Bill Knight column for Mon., Tues. or Wed., Jan. 28, 29 or 30
When President Obama delivers his 2013 State of the Union address, remember a comment he made at last year’s State of the Union speech: “Our workers are the most productive on Earth,” he said, “and if the playing field is level, I promise you: America will always win.”
That sounds inspiring, but – as economist Jeff Faux shows in his recent book, “The Servant Economy: Where America’s Elite is Sending the Middle Class” – neither political party is improving America’s unemployment, income inequality, or overall economy. And Faux encourages everyday Americans to seize opportunities to demand reform.
A founder of the Economic Policy Institute, Faux critiques Democrats and Republicans alike for protecting transnational corporations “while abandoning the rest of us to an unregulated, and therefore brutal and merciless, global market.”
The latest lousy example is the Trans-Pacific Partnership trade pact, which proposes to protect investors but provides ways to offshore more jobs (engineering and research as well as manufacturing and low-wage work).
Why is there little or no improvement? Faux says that no one in charge – politically or financially – wants to publicly concede that things aren’t getting better because the economy is still working for the 1% of people who run the country.
The economic situation is less a “service economy” than a “servant economy,” he shows. There have been servant economies before. In fact, sometimes, people embraced such a status, especially as an alternative to available work. In the early Industrial Age, for example, jobs in factories, farms and mines were both dangerous and ill-paying, so working in the homes for rich families could be comparably attractive. “Downton Abbey’s” preferable to Yorkshire coal pits.

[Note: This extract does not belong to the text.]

At the DFT-PBEsol level, the manganese carbide Mn4C5 [I4/m] shows a net magnetic moment μ of 0.25 μ_B/atom. At the PET-MAD-S 1.6 (machine-learned potential) level, In5Al3Sb8 [R3m] shows an elastic constant C44 of 20.07 GPa, a Voigt-Reuss-Hill Poisson ratio ν_VRH of 0.286, a Vickers hardness (empirical model) of 3.446 GPa, an aggregate compressional wave velocity VP of 3.849 km s⁻¹, a polycrystalline transverse sound velocity of 2.106 km s⁻¹ and a Debye temperature from elastic constants of 218.3 K. At the DFT-r2SCAN level, intermetallic Au3Cu [P63/mmc] shows an a of 5.618 Å, a lattice constant c of 4.725 Å, a density ρ of 16.82 g/cm3 and an average distance from each atom to its closest neighbor of 2.777 Å. At the DFT-PBEsol level, Lu2O2S [P63/mmc] shows a compression modulus of 136 GPa. At the DFT-HSE06 level, Sn3Si2Ge [Cm] shows a mixing enthalpy with respect to Imm2 SnGe and Imm2 SnSi of 11.83 meV atom⁻¹. According to vdW-DF3-opt2, the lanthanum scandium sulfide La3ScS6 [P3m1] has a directional harmonic mean hole mass ⟨1/mh*⟩⁻¹ of 0.574 mₑ. At the HSE12 level, intermetallic BaAlAu2Ga [I-4m2] (on the lattice of BaMgAu2Ga) shows a calculated energy gap of 0.00 eV. At the DFT-PBEsol level, the lead oxide PbO2 [C2/m] (+1% uniaxial strain along [010]) shows a lowest optical phonon frequency at Γ (imaginary shown as negative) of 73.07 cm⁻¹. At the TASK level, YZnAsO [P4/nmm] (on the lattice of YZnPO) shows a calculated energy gap of 2.11 eV. Experimentally, unstrained YZnAsO (P4/nmm) has a band gap of 1.9 eV (optical). At the PET-MAD-S 1.6 (machine-learned potential) level, Cd4Zn3S5Te2 [R3m] (at 4.5 GPa) (remark: without LO-TO splitting) shows a highest Γ-point phonon frequency of 345 cm⁻¹. According to r2SCAN+D3(BJ)-ATM, AsP7S12 [P1] has an atomic volume of 23.0 Å³/atom. At the AM05+U level, anti-ThCr2Si2-type Er2BiO2 shows a net magnetic moment μ of 1.11 μ_B/atom. According to LDA+U, MnMgC2O6 [R-3] has a max. atomic spin moment ms of 4.619 Bohr magnetons. According to DFT-r2SCAN, the barium scandium tantalum oxide Ba2ScTaO6 [I4/mmm] (on the lattice of Ba2YTaO6) has a lowest optical phonon frequency at Γ (imaginary shown as negative) of 76.09 cm⁻¹. According to MACE-MPA-0 (machine-learned potential), intermetallic Ti2CuAl3 [R-3m] has a G_Hill of 75.77 GPa, a Hill Young's modulus EH of 188.7 GPa, an elastic constant C11 of 221.2 GPa, an elastic constant C12 of 60.39 GPa, an elastic constant C13 of 79.32 GPa and an elastic constant C33 of 233.3 GPa. According to DFT-PBEsol, tetragonal PbTiO3 (-3.6% uniaxial strain along [100]) has an energy relative to the unstrained structure of 5.355 meV atom⁻¹ and a uniaxial tensile stress (negative in compression) of -3.678 GPa. At the DFT-HSE06 level, KRbAl2S4 [Pm] shows a formation enthalpy of -1.42 eV atom⁻¹. At the DFT-PBEsol level, CaPtAl [P4/nmm] shows a compression modulus of 74 GPa. At the SCAN0 level, the magnesium bismuth oxide MgBi4O8 [P-1] shows a calculated minimum direct band gap of 2.725 eV. According to DFT-r2SCAN, the copper zinc aluminum sulfide CuZn2AlS4 [I-4] has a lowest optical phonon frequency at Γ (imaginary shown as negative) of 91.14 cm⁻¹. At the r2SCAN0 level, Cd5ZnSe2Te4 [P3m1] shows an atomic volume of 31.5 Å³/atom. At the DFT-HSE06 level, the lithium copper vanadium selenide LiCu2VSe4 [P-42m] shows an a of 5.627 Å, a lattice constant c of 6.243 Å, a density ρ of 4.207 g/cm3, an average distance from each atom to its closest neighbor of 2.363 Å and a mean separation ⟨d⟩ between selenium and its 4 closest neighbors of 2.423 Å. According to DFT-r2SCAN, intermetallic YLa2Ga3 [P4/mmm] has a density ρ of 6.274 g/cm3, an average distance from each atom to its closest neighbor of 3.166 Å, an a of 3.703 Å, a lattice constant c of 11.12 Å and a mean distance d_avg of the 8 nearest atoms from the Y site of 3.080 Å. According to GFN1-xTB (tight binding), SnSi2Ge3 [Cm] (-1% biaxial strain in the (001) plane) has an energy relative to the unstrained structure of 1.863 meV atom⁻¹ and an average in-plane stress (tensile positive) of -1.209 GPa. At the DFT-r2SCAN level, the magnesium lead tin sulfide MgPb2SnS4 [P2/m] (+2.4% uniaxial strain along [100], other dimensions held) shows an energy relative to the unstrained structure of 3.837 meV atom⁻¹ and a uniaxial tensile stress (negative in compression) of 2.159 GPa. At the HSE06+D3(BJ) level, YAuSTe [R-3m] shows a calculated minimum direct band gap of 0.560 eV. At the DFT-r2SCAN level, intermetallic Y2ScRh3 [P4/mmm] shows a density ρ of 7.835 g/cm3, an average distance from each atom to its closest neighbor of 2.871 Å, an a of 3.311 Å, a lattice constant c of 10.28 Å and an average distance from the Rh site to its first coordination shell of 3.042 Å. According to DD-r2SCANH, the scandium indium selenide ScInSe3 [P21/m] has a calculated minimum direct band gap of 2.437 eV. At the DFT-PBEsol level, antiperovskite Mn4N (+1% uniaxial strain along [001]) (remark: doubtful) shows a calculated energy gap of 0.00 eV. At the r2SCAN+SOC level, the francium potassium bromide FrK3Br4 [Cmmm] shows a formation enthalpy of -2.04 eV atom⁻¹. According to OFR2, ZrPd2Au [I4/mmm] has a formation enthalpy of -0.74 eV atom⁻¹. At the DFT-r2SCAN level, MgFe2SiP [I4mm] shows a density ρ of 4.923 g/cm3, an average distance from each atom to its closest neighbor of 2.331 Å, an a of 3.808 Å, a lattice constant c of 9.075 Å and a mean distance d_avg of the 18 nearest atoms from the Mg site of 2.995 Å.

Calculated properties

When the reaction [C2H2O2]H* + RuO4 → [C2H2O2]ORuO2(OH)* at a full inhibitor layer of acetic acid (bound by AcOH → C2H3O2* + ½ H2; 7.6 per nm²) on clean ruthenium (0001) surface (cell footprint 1.57 nm², gas pressure set to 10 Pa) is calculated with transition-state theory on optB88-vdW//r²SCAN+rVV10 (remark: not checked against measurements; each molecule is taken to wait as the bound ion; from a constrained structure, not a true saddle; with estimated vibrations), the log10 of the back-reaction rate constant in s⁻¹ at 250 °C is 1.5.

However, that changed as workers organized, achieved the right to bargain collectively and won a bigger share of the wealth they produced. Over the first half of the last century, America’s elite lost some of their dominance, if not influence, and fewer Americans worked as servants for the super-rich. That increasing equilibrium reached its peak in the decades after World War II, when the United States could afford a solid middle class, a strong military effective across the globe, and a prosperous economic elite – simultaneously. However, the last 30 years showed that that post-war era may now be viewed as a fluke. Ever since, the 1%, the military and the middle class have competed, and the middle class has been losing for decades.
Sam Pizzigati from the Institute for Policy Studies says, “Since the late 1970s we’ve witnessed an assault on the building blocks of greater equality – strong unions, progressive taxes, regulatory limits on business behavior – that has hollowed out the American middle class. Good manufacturing jobs have largely disappeared, outsourced away. Most Americans no longer make things. They provide services.”
Today, the United States can no longer support Wall Street’s insatiable greed for ever-growing wealth built on speculation, plus a military-industrial complex with an annual budget that’s 20% more than China, Great Britain, Japan, France, Germany, Saudi Arabia, Russia, South Korea and India – COMBINED, plus a middle class trying to maintain its standard of living despite rising costs of living and falling pay.
Faux asks, “One of these? Certainly. Two? Perhaps. But not all three.”
The elite, financing both Republicans and Democrats and successfully getting legislation benefiting the 1%, have their Capitol Hill mouthpieces cry, “Jobs, jobs, jobs.” However, their mutual coziness with globalization actually means, “Lower wages, lower wages, lower wages.”
That leaves the middle class and especially young people with lousy choices, Faux writes. Young Americans could be educated to be engineers, programmers and the like, but spend their careers in “competition with people all over the world willing to work for much less.” Or they could join the servant economy and “service those few at the top who have successfully joined the global elite.”
The main problem, Faux says, is not that folks don’t know what to do. It’s that the corruption of our politics by big money has hampered, if not killed, genuine attempts to make the economy fair and work for more citizens. As high-paying service jobs follow industrial jobs offshore and government safety nets are systematically dismantled, more and more Americans will be forced to eke out existences as educated, 21st century servants – as insecure and stripped of dignity as serfs in feudal Europe.
Globalization won’t vanish, but citizens must demand that interests of transnational corporations are balanced with people and genuinely American businesses (large and small), and that the U.S. economy makes Americans goods and services competitive worldwide without sacrificing jobs, wages or standards of living.
Faux is not completely pessimistic. Escaping the 30-year descent to servanthood needs everyday people to become educated, agitated and organized, to eventually press for better wages, hours and working conditions but to first overturn a system that equates money with free speech and corporations with human beings.